At around 11 p.m., UVa student Robert Bateman was walking to a friend’s house near Maury Avenue when he was attacked and beaten by three people. He was left with bruises to his ribs, cuts on his head and a swollen right eye. The 18-year-old who pleaded guilty Tuesday admitted striking Bateman, Killeen said. The teenagers, traveling in two vehicles, continued driving around while talking to each other on cell phones. They picked out a group of students near a bus stop to attack next, but the 17-year-old girl who pleaded guilty Tuesday suggested that they might be seen, so they kept driving and instead chose a group of three men on Madison Avenue, Killeen said.

About 40 minutes after the first attack, the second assault took place. One of the UVa students said he was hit by a club from behind and called an obscenity that referred to him being white. Another had his cheekbone broken in four places, Killeen said. The third student ran away, with one of the male attackers chasing him, Killeen said. Both teenagers in court Tuesday pleaded guilty to malicious wounding by mob in the second Jan. 12 attack and attempted malicious wounding in the first.

The 18-year-old said the attacks were “everyone’s idea,” the prosecutor said. But it was not the first time the girl had been involved. She also pleaded guilty Tuesday to a misdemeanor charge of accessory after the fact in connection with a Sept. 15 robbery of a UVa student as the student sat on the curb with her roommate near a sorority house early that morning. Then, on Jan. 18, the two teenagers who appeared in court Tuesday were being driven home from a basketball game at Western Albemarle High School when the 18-year-old commented that he wanted to beat up a woman, Killeen said.

After spotting a woman walking alone on Grady Avenue, he told the driver to stop and he and the 17-year-old girl got out and attacked the woman, a Piedmont Virginia Community College student. The 17-year-old hit her, called her obscenities and told her male friend to grab the woman’s purse, Killeen said.Police recovered the purse in the 17-year-old girl’s city home, search warrants indicate.

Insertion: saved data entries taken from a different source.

Crystal & Symmetry & System & Method & Remark & Result \\
\hline
HfCO₄ & P2/c & hydrogen interstitial defect & an ML model of the study of a defect (r²SCAN, against HSE06's band edges, with one trapped carrier's self-interaction removed) & further charges may be stable & defect's formation energy in mid-gap, under the growth that favours it 1.50 eV \\
Ba₄Sb₂Te & I-42d & fluorine-on-tellurium substitution, growth conditions most conducive to defect formation & ML-r²SCAN with HSE06 band edges & further charges may be stable & formation energy with Fermi level in mid gap 0.70 eV \\
tin oxide (Sn₂O₃) & R-3 & fluorine interstitial defect & an ML model of the study of a defect (r²SCAN+rVV10, against HSE06's band edges) & further charges may be stable & defect's formation energy in mid-gap, under the growth that favours it 0.62 eV \\
zinc aluminum telluride (ZnAl₂Te₄) & P-42m & ruthenium-on-zinc substitution & an ML model of the study of a defect (r²SCAN+rVV10, against HSE06's band edges, with one trapped carrier's self-interaction removed) & further charges may be stable & defect's formation energy in mid-gap, under the growth that favours it 1.66 eV \\
sodium holmium cadmium telluride (NaHoCdTe₃) & R3c & cadmium-on-sodium antisite, growth conditions most conducive to defect formation & ML-r²SCAN+rVV10 with HSE06 band edges & further charges may be stable & formation energy with Fermi level in mid gap 0.55 eV \\
barium strontium oxide (Ba₂SrO₃) & Immm & potassium-on-barium substitution, growth conditions most conducive to defect formation & ML-r²SCAN with HSE06 band edges & further charges may be stable & formation energy with Fermi level in mid gap -0.81 eV \\
SrTeO₄ & Pbcn & fluorine-on-oxygen substitution, growth conditions most conducive to defect formation & ML-r²SCAN with HSE06 band edges & further charges may be stable & formation energy with Fermi level in mid gap 0.53 eV \\
CdZnSi₂Sb₄ & I-4 & cerium-on-cadmium substitution, growth conditions most conducive to defect formation & ML-r²SCAN with HSE06 band edges & further charges may be stable & formation energy with Fermi level in mid gap 2.45 eV \\
CsNa2Sb & Pmmn & interstitial Sb, in the growth that favours it most & ML-r²SCAN+rVV10 with HSE06 band edges & further charges may be stable & formation energy with Fermi level in mid gap 1.44 eV \\
scandium vanadium bismuth oxide (Sc₃V₂Bi₃O₁₄) & P-1 & interstitial vanadium, growth conditions most conducive to defect formation & ML-r²SCAN with HSE06 band edges & further charges may be stable & formation energy with Fermi level in mid gap 1.23 eV \\
Cd₄TeSe₃ & R3m & hydrogen interstitial defect, growth conditions most conducive to defect formation & ML-r²SCAN+rVV10 with HSE06 band edges & further charges may be stable & formation energy with Fermi level in mid gap 1.61 eV \\
CdP2 & Pna21 & Cd vacancy, in the growth that favours it most & ML-r²SCAN with HSE06 band edges & further charges may be stable & formation energy with Fermi level in mid gap 1.59 eV \\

Both of the teens pleaded guilty Tuesday to robbery in that attack. The driver that night, the only white who has been charged, pleaded guilty last week to being an accessory after the fact, a misdemeanor.

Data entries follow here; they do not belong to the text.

# Neural-network predictions for materials that may not exist

Within ML-HSE06 + SOC, the Ga$_{0.8125}$In$_{0.1875}$As/ZnTe$_{0.5}$Se$_{0.5}$ heterojunction, pseudomorphic on InP(001) (remark: this method failed a lab check) is found to have a conduction band offset ΔE$_c$ (positive if lower in In$_{0.1875}$Ga$_{0.8125}$As) of 0.83 eV.
the GaSb$_{0.0625}$As$_{0.9375}$/MgSe$_{0.75}$S$_{0.25}$ heterojunction, pseudomorphic on InP(001) was studied in ML-HSE06 + SOC (remark: this method failed a lab check), where its conduction band offset ΔE$_c$ (positive if lower in GaAs$_{0.9375}$Sb$_{0.0625}$) equals 0.82 eV.
the Cd$_{0.5625}$Hg$_{0.4375}$Se/GaSb heterojunction, pseudomorphic on ZnTe(001) was studied in ML-HSE06 + SOC (remark: this method failed a lab check), where its conduction band offset ΔE$_c$ (positive if lower in Hg$_{0.4375}$Cd$_{0.5625}$Se) equals 1.07 eV.
the InAs/AlSb$_{0.6875}$P$_{0.3125}$ heterojunction, pseudomorphic on In$_{0.77}$Ga$_{0.23}$As(001) was studied in ML-HSE06 + SOC (remark: this method failed a lab check), where its conduction band offset ΔE$_c$ (positive if lower in InAs) equals 1.01 eV.
Within ML-HSE06 + SOC, the In$_{0.1875}$Ga$_{0.8125}$As$_{0.625}$Sb$_{0.375}$/Zn$_{0.375}$Hg$_{0.625}$Se heterojunction, pseudomorphic on CdS$_{0.125}$Se$_{0.875}$(001) (remark: this method failed a lab check) is found to have a conduction band offset ΔE$_c$ (positive if lower in In$_{0.1875}$Ga$_{0.8125}$As$_{0.625}$Sb$_{0.375}$) of -0.56 eV.
InAs0.9375Sb0.0625/In0.125Ga0.875Sb on GaSb(110) was studied in ML-HSE06 + SOC (remark: this method failed a lab check), where its conduction band offset ΔE$_c$ (positive if lower in InAs$_{0.9375}$Sb$_{0.0625}$) equals 0.87 eV.
Within ML-HSE06 + SOC, the AlSb$_{0.4375}$As$_{0.5625}$/MgTe$_{0.125}$S$_{0.875}$ heterojunction, pseudomorphic on GaAs(001) (remark: this method failed a lab check) is found to have a conduction band offset ΔE$_c$ (positive if lower in AlAs$_{0.5625}$Sb$_{0.4375}$) of 0.20 eV.
Within ML-HSE06 + SOC, the Cd$_{0.375}$Hg$_{0.625}$S/In$_{0.6875}$Al$_{0.3125}$As$_{0.25}$P$_{0.75}$ heterojunction, pseudomorphic on In$_{0.375}$Al$_{0.625}$As(001) (remark: this method failed a lab check) is found to have a conduction band offset ΔE$_c$ (positive if lower in Hg$_{0.625}$Cd$_{0.375}$S) of 1.19 eV.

None of the victims could identify their attackers, Chapman said, and investigators pieced together the assaults largely by talking to the suspects and their friends. In the final attack, on Jan. 25, a group of the teenagers was at a fast food restaurant in Greene County after a basketball game when one of the black male teenagers was called a racial epithet and was hit, Killeen said. Though that person did not become involved in the later assault near UVa, the incident set a tone for the evening, Killeen said two men involved indicated.

In the later assault, three male UVa students — one white and two Asian — were attacked on Rugby Road near Beta Bridge, with one suffering a concussion. Both of the teenagers who appeared in court Tuesday pleaded guilty to malicious wounding by mob in that attack.

Chapman said prosecutors dropped the charges against one teenager last week after new evidence indicated the teen was not culpable in the Jan. 25 attack. He would not give the gender or age of the teen. Fields also was found guilty in that attack. Killeen said at least one witness described Fields as a main participant, but Chapman has described his role as secondary and said he got involved because he thought his female friend was being attacked. On March 28, Fields received a 30-day jail sentence — which he’ll serve this summer — and 50 hours of community service for punching UVa student John Gu as many as eight times.

On April 9, three male juveniles and one female pleaded guilty to malicious wounding by mob. Another female pleaded guilty to robbery. The juveniles could face punishments ranging from jail time for anyone who has turned 18, commitment to the department of juvenile justice or supervised juvenile probation. Susan L. Whitlock, a city juvenile and domestic relations judge, accepted Tuesday’s guilty pleas from the two juveniles and set sentencing dates for June 4, the same day five of the other teenagers are set to be sentenced. Another teen’s sentencing is set for September. Prosecutors would not say what sentences they will seek.